How often have we heard from supposedly intelligent people here in the U.S. that “hate speech is not free speech”?

Of course, such is not the case given our First Amendment.

But in other parts of the world — especially (and regrettably) the West — hate speech isn’t permissible. Take this recent report from the UK which asks “Are racial hate speech laws being ‘weaponised’ against ethnic minorities?”

(The story could also be framed as “Ethnic minorities in a representative democracy must abide by the same laws as the majority,” but that wouldn’t check the “correct” boxes.)

Even the head of Britain’s National Black Police Association, Andy George, worries about this “weaponization” — that laws meant “to protect minorities are in danger of being disproportionately used to prosecute them.”

The report highlights a pair (minority) Brits who have been investigated for hate speech, including an executive who tweeted out a .gif of Daffy Duck tap dancing in response to a tweet about a politician “tap dancing for massa.”

The exec conceded he could “see where [the image] might be offensive,” but added for him it was “hard to grasp” as it was a “political critique” of the politician’s views.

Teacher Mariaa Hussein is also under investigation and was canned from her teaching job after holding a placard showing the UK prime minister and former home secretary underneath a coconut tree. Both politicians are of Indian descent; the coconut represents how the two are “brown on the outside” but hold “white supremacist values on the inside.”

She said while some of her language “may be pejorative, that doesn’t make it racist” — unlike some of the things the prime minister and home secretary have said. She insisted hers was a political statement.

The NBPA’s George said the coconut should not be “seen in the same way” as the n-word or other “highly offensive” racial terms. Nevertheless, his organization believes hate speech laws are “becoming too politicized to police.”

MORE: Michigan ‘hate speech’ bill could criminalize conservative opinion

If these were being investigated in the U.S., unless the judge was a far-left radical they’d be laughed right out of court.
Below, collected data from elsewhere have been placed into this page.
Relaxed point defects in ZrSiO4 (I41/amd)

Each is one defect in a periodic cell, named by the atoms that it adds and removes. Nearby atoms may have rearranged, and its site needn't be the most stable one. Unless it was free, the lattice is the bulk crystal's, which may come from another functional.

B in place of one Si atom (BO168Si41Zr42, charge -1), loosely relaxed in r2SCAN:
252
Lattice="-13.2472 0 5.9887 -6.6236 -13.2472 0 3.3118 3.3118 14.9718" pbc="T T T"
O -4.53 -8.292 0.333
Si -3.313 -4.968 0.751
O -6.621 -12.741 1.268
O -6.621 -10.444 1.273
O -9.942 -12.814 1.812
O -3.309 -6.187 1.823
O -3.316 -3.748 1.823
B -6.621 -11.585 2.246
Si -6.625 -4.991 2.243
Zr -3.314 -1.654 2.244
O -7.847 -8.271 2.68
O -5.399 -8.271 2.681
O -5.408 -1.664 2.666
O -1.225 -1.662 2.679
O -7.771 -11.589 3.222
O -5.473 -11.59 3.221
O -12 -11.591 3.313
O -7.845 -4.973 3.318
O -5.405 -4.975 3.319
Zr -9.843 -11.591 3.701
Si -6.623 -8.273 3.746
Zr -9.937 -4.966 3.744
Zr -3.312 -4.968 3.744
Si -6.627 -1.659 3.74
O -9.924 -9.497 4.159
O -9.941 -7.056 4.169
O -3.305 -7.059 4.171
O -9.943 -2.875 4.171
O -3.318 -2.878 4.169
O -3.303 -0.438 4.159
O -13.243 -9.487 4.815
O -6.623 -9.482 4.82
O -6.624 -7.051 4.818
O -13.247 -7.044 4.817
O -6.626 -2.877 4.815
O -0.002 -0.452 4.82
O -6.622 -0.439 4.811
Zr -6.624 -11.59 5.108
Zr -13.219 -11.586 5.227
Si -9.933 -8.281 5.236
Zr -6.623 -4.969 5.243
Si -9.939 -1.654 5.244
Si -3.312 -1.654 5.236
Zr -13.248 -4.934 5.25
O -8.698 -11.593 5.629
O -17.753 -11.591 5.66
O -15.32 -11.591 5.661
O -11.139 -11.591 5.654
O -11.154 -4.963 5.666
O -8.715 -4.967 5.667
O -4.53 -4.969 5.669
O -2.093 -4.971 5.669
O -15.337 -8.271 6.313
O -11.153 -8.282 6.309
O -8.717 -8.274 6.312
O -4.529 -8.275 6.314
O -8.715 -1.662 6.312
O -4.532 -1.653 6.309
O -2.095 -1.661 6.312
O -11.155 -1.644 6.321
Si -16.541 -11.591 6.732
Si -9.915 -11.593 6.714
Zr -13.246 -8.269 6.735
Zr -6.621 -8.294 6.737
Si -9.935 -4.967 6.739
Si -3.312 -4.971 6.743
Zr -6.624 -1.651 6.734
Zr -13.25 -1.561 6.778
O -13.246 -10.365 7.159
O -6.626 -10.364 7.154
O -13.247 -6.169 7.163
O -6.622 -6.188 7.167
O -13.248 -3.719 7.165
O -6.62 -3.747 7.166
O -6.623 0.439 7.157
O -0.001 0.428 7.154
O -16.544 -10.367 7.8
O -9.919 -10.376 7.795
O -9.936 -6.188 7.811
O -3.31 -6.19 7.817
O -3.313 -3.751 7.814
O -9.933 -3.748 7.812
O -9.921 0.433 7.8
O -3.296 0.436 7.796
Si -13.265 -11.586 8.231
Si -6.629 -11.591 8.21
Zr -16.559 -8.281 8.236
Zr -9.932 -8.284 8.23
Zr -3.313 -8.283 8.243
Si -6.621 -4.968 8.238
Si -13.247 -4.943 8.231
Zr -9.938 -1.653 8.234
Zr -3.311 -1.659 8.232
O -14.464 -8.271 8.658
O -12.024 -8.273 8.657
O -7.845 -8.276 8.661
O -5.403 -8.277 8.663
O -12.024 -1.662 8.669
O -7.842 -1.657 8.658
O -5.402 -1.656 8.658
O -1.223 -1.661 8.663
O -14.487 -11.59 9.301
O -12.037 -11.59 9.3
O -14.467 -4.959 9.309
O -12.027 -4.959 9.308
O -7.842 -4.968 9.31
O -5.402 -4.968 9.314
O -1.221 1.654 9.299
O 1.209 1.656 9.303
Zr -16.65 -11.59 9.688
Si -13.244 -8.274 9.73
Si -6.624 -8.279 9.733
Zr -9.936 -4.97 9.733
Zr -3.311 -4.98 9.745
Si -13.249 -1.66 9.733
Si -6.623 -1.658 9.73
Si -0.002 -1.658 9.733
Zr -3.316 1.652 9.723
O -16.568 -9.497 10.149
O -9.947 -0.437 10.148
O -9.939 -9.503 10.151
O -9.934 -7.063 10.157
O -3.307 -7.067 10.168
O -9.931 -2.878 10.158
O -3.313 -2.885 10.162
O -3.317 -0.443 10.153
O -13.246 -9.495 10.801
O -6.627 -9.5 10.802
O -13.244 -7.057 10.805
O -6.625 -7.059 10.805
O -13.248 -2.881 10.805
O -6.622 -2.878 10.804
O -6.624 -0.439 10.803
O -0.004 -0.437 10.805
Zr -13.276 -11.591 11.216
Si -16.559 -8.283 11.228
Si -9.933 -8.285 11.227
Zr -13.248 -4.963 11.232
Zr -6.621 -4.971 11.234
Si -9.938 -1.653 11.225
Si -3.314 -1.662 11.231
Zr -0.006 1.658 11.223
Si -3.305 -8.283 11.257
O -17.797 -11.589 11.617
O -15.356 -11.589 11.645
O -4.544 1.648 11.648
O -2.101 1.648 11.649
O -11.154 -4.969 11.655
O -8.715 -4.967 11.656
O -4.529 -4.993 11.671
O -2.094 -4.99 11.671
O 2.088 1.677 11.663
O -15.338 -8.285 12.301
O -11.155 -8.284 12.299
O -8.714 -8.286 12.299
O -4.534 -8.282 12.312
O -11.155 -1.661 12.301
O -8.717 -1.652 12.298
O -4.534 -1.664 12.302
O -2.094 -1.661 12.302
Si -16.582 -11.589 12.705
Zr -13.246 -8.281 12.726
Zr -6.606 -8.282 12.729
Si -9.935 -4.968 12.729
Zr -6.625 -1.654 12.726
Zr -0.002 -1.654 12.729
Zr -13.249 -1.64 12.725
Si -3.324 1.643 12.721
Si -3.311 -4.992 12.752
O -13.257 -10.372 13.148
O -6.634 -10.374 13.149
O -6.637 0.435 13.148
O -13.249 -6.188 13.155
O -6.629 -6.186 13.153
O -13.249 -3.747 13.154
O -6.62 -3.748 13.155
O -0.001 0.436 13.153
O -16.582 -10.372 13.788
O -9.944 -10.382 13.795
O -9.937 -6.188 13.8
O -3.309 -6.207 13.839
O -3.312 -3.765 13.808
O -9.936 -3.747 13.8
O -9.959 0.44 13.785
O -3.32 0.425 13.797
Zr -9.931 -8.286 14.221
Si -13.249 -4.966 14.226
Si -6.621 -4.968 14.228
Zr -3.314 -1.686 14.233
Zr -9.94 -1.649 14.221
Si -6.635 1.655 14.22
Si -0.002 1.657 14.225
Zr -3.305 -8.282 14.356
O -12.026 -8.282 14.645
O -7.848 -8.281 14.646
O -5.417 -8.279 14.644
O -7.849 -1.652 14.648
O -5.41 -1.656 14.648
O -1.221 -1.659 14.65
O -14.465 -8.281 14.65
O -12.028 -1.658 14.652
O -14.467 -4.968 15.303
O -12.028 -4.967 15.298
O -7.846 -4.962 15.296
O -5.405 -4.978 15.305
O -1.226 1.649 15.293
O -7.856 1.656 15.294
O -5.414 1.653 15.292
O 1.214 1.668 15.303
Si -13.243 -8.28 15.721
Si -6.626 -8.279 15.718
Zr -9.936 -4.968 15.723
Si -6.629 -1.654 15.721
Zr -3.318 1.645 15.716
Zr -9.951 1.666 15.72
Zr -3.311 -5.06 15.764
O -9.929 -9.503 16.142
O -9.928 -7.062 16.143
O -9.936 -2.868 16.147
O -3.313 -2.902 16.149
O -3.314 -0.453 16.144
O -9.938 -0.426 16.145
O -16.556 -9.495 16.151
O -13.239 -9.501 16.791
O -13.238 -7.059 16.792
O -6.63 -7.055 16.783
O -13.249 -2.877 16.796
O -6.629 -2.873 16.794
O -6.629 -0.433 16.793
Si -9.913 -8.283 17.22
Zr -13.249 -4.97 17.224
Zr -6.623 -4.969 17.218
Si -9.937 -1.647 17.219
Zr -6.634 1.659 17.22
O -11.155 -4.96 17.644
O -8.717 -4.958 17.642
O -4.536 1.649 17.639
O -8.723 1.678 17.655
O -15.325 -8.283 18.302
O -11.139 -8.279 18.288
O -11.158 -1.646 18.29
O -8.717 -1.643 18.291
Zr -13.247 -8.28 18.719
Si -9.935 -4.954 18.718
Si -9.941 1.679 18.733
O -13.238 -6.184 19.141
O -13.253 -3.747 19.145
O -6.617 2.873 19.139
O -9.941 0.454 19.794
O -9.939 2.894 19.822
Si -13.249 -4.968 20.218
O -12.03 -1.652 20.638

B in place of one Si atom (BO168Si41Zr42, charge +1), loosely relaxed in r2SCAN:
252
Lattice="-13.2472 0 5.9887 -6.6236 -13.2472 0 3.3118 3.3118 14.9718" pbc="T T T"
O -4.546 -8.282 0.322
Si -3.313 -4.967 0.749
O -6.624 -12.356 1.278
O -6.62 -10.818 1.306
O -9.894 -12.808 1.817
O -3.328 -6.19 1.819
O -3.297 -3.745 1.82
Zr -3.322 -1.65 2.247
Si -6.622 -4.928 2.254
B -6.624 -11.576 2.617
O -7.822 -8.336 2.636
O -5.426 -8.337 2.636
O -1.198 -1.602 2.637
O -5.404 -1.651 2.674
O -12.002 -11.591 3.318
O -7.844 -4.956 3.315
O -5.401 -4.951 3.315
O -7.775 -11.59 3.378
O -5.473 -11.592 3.379
Zr -9.898 -11.59 3.74
Si -6.624 -8.305 3.745
Zr -9.935 -4.968 3.745
Zr -3.311 -4.966 3.744
Si -6.626 -1.656 3.746
O -9.922 -9.499 4.165
O -9.922 -7.066 4.162
O -3.328 -7.064 4.159
O -9.938 -2.876 4.173
O -3.296 -2.869 4.16
O -3.298 -0.435 4.164
O -13.251 -9.511 4.818
O -6.624 -9.494 4.842
O -13.252 -7.077 4.812
O -6.624 -7.058 4.785
O -6.628 -2.879 4.816
O -6.626 -0.44 4.82
O -0.002 -0.441 4.842
Zr -13.243 -11.601 5.247
Si -9.931 -8.281 5.242
Zr -13.249 -5.012 5.223
Zr -6.624 -4.968 5.243
Si -9.939 -1.655 5.242
Si -3.307 -1.653 5.241
Zr -6.625 -11.593 5.284
O -17.795 -11.587 5.634
O -15.355 -11.594 5.669
O -11.158 -11.591 5.664
O -8.724 -11.589 5.678
O -11.161 -4.974 5.666
O -8.719 -4.97 5.664
O -4.531 -4.963 5.661
O -2.094 -4.964 5.66
O -15.349 -8.286 6.321
O -11.156 -8.282 6.308
O -8.715 -8.277 6.317
O -4.533 -8.278 6.313
O -11.17 -1.654 6.31
O -8.725 -1.653 6.321
O -4.532 -1.657 6.308
O -2.091 -1.657 6.318
Si -16.589 -11.591 6.729
Si -9.947 -11.59 6.744
Zr -13.246 -8.302 6.739
Zr -6.625 -8.28 6.743
Si -9.938 -4.969 6.738
Si -3.312 -4.963 6.737
Zr -13.246 -1.785 6.747
Zr -6.623 -1.659 6.738
O -13.257 -10.38 7.165
O -6.622 -10.369 7.188
O -13.25 -6.205 7.155
O -6.619 -6.188 7.157
O -13.247 -3.777 7.165
O -6.623 -3.751 7.163
O -6.633 0.43 7.165
O 0.001 0.433 7.188
O -16.599 -10.374 7.806
O -9.945 -10.371 7.818
O -9.935 -6.186 7.812
O -3.311 -6.184 7.807
O -9.949 -3.744 7.806
O -3.313 -3.747 7.814
O -9.976 0.438 7.806
O -3.322 0.437 7.816
Si -13.267 -11.599 8.241
Zr -16.548 -8.285 8.235
Zr -9.935 -8.279 8.238
Zr -3.309 -8.279 8.22
Si -13.247 -5.008 8.244
Si -6.621 -4.97 8.236
Zr -9.924 -1.651 8.236
Zr -3.313 -1.654 8.236
Si -0.001 1.656 8.257
O -12.049 -1.602 8.625
O -14.468 -8.287 8.662
O -12.03 -8.282 8.657
O -7.842 -8.275 8.663
O -5.401 -8.275 8.662
O -7.844 -1.657 8.664
O -5.405 -1.661 8.658
O -1.221 -1.659 8.666
O -14.494 -11.595 9.305
O -12.046 -11.594 9.313
O -14.47 -4.984 9.302
O -12.026 -4.981 9.305
O -7.842 -4.969 9.306
O -5.403 -4.971 9.314
O -1.224 1.655 9.323
O 1.221 1.655 9.329
Zr -16.598 -11.593 9.728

Progressives on U.S. campuses today feel as this Brit exec and Ms. Hussein — that their racist speech isn’t racist, but that of their political and cultural opponents is.

Nothing has brought this double standard to the fore more than the Israel-Hamas war. The same people who want virtually anything that offends them banned and/or canceled have had little-to-no compunction about using the most vile anti-Jewish/antisemitic remarks during pro-Hamas protests.

Seriously, how often have we read about thin-skinned liberals wanting someone investigated/sanctioned/fired for some innocuous word or statement? Just take a gander at The College Fix’s Cancel Culture Database for starters.

Heck, the Harvard Crimson editorial board late last year put out an editorial ripping women’s rights advocate Riley Gaines as “transphobic,” but did note it respects the First Amendment. Then it added that Gaines’ views “do not amount to a get-out-of-jail-free card for hateful rhetoric.” What?

Nothing at that time was uttered by the board on the copious hateful rhetoric from the anti-Israel protesters.

A recent University of Washington student op-ed asked “Is vandalism really all that bad?” because — you guessed it — the cause du jour is a good/correct/just one: the so-called freedom for “Palestine.”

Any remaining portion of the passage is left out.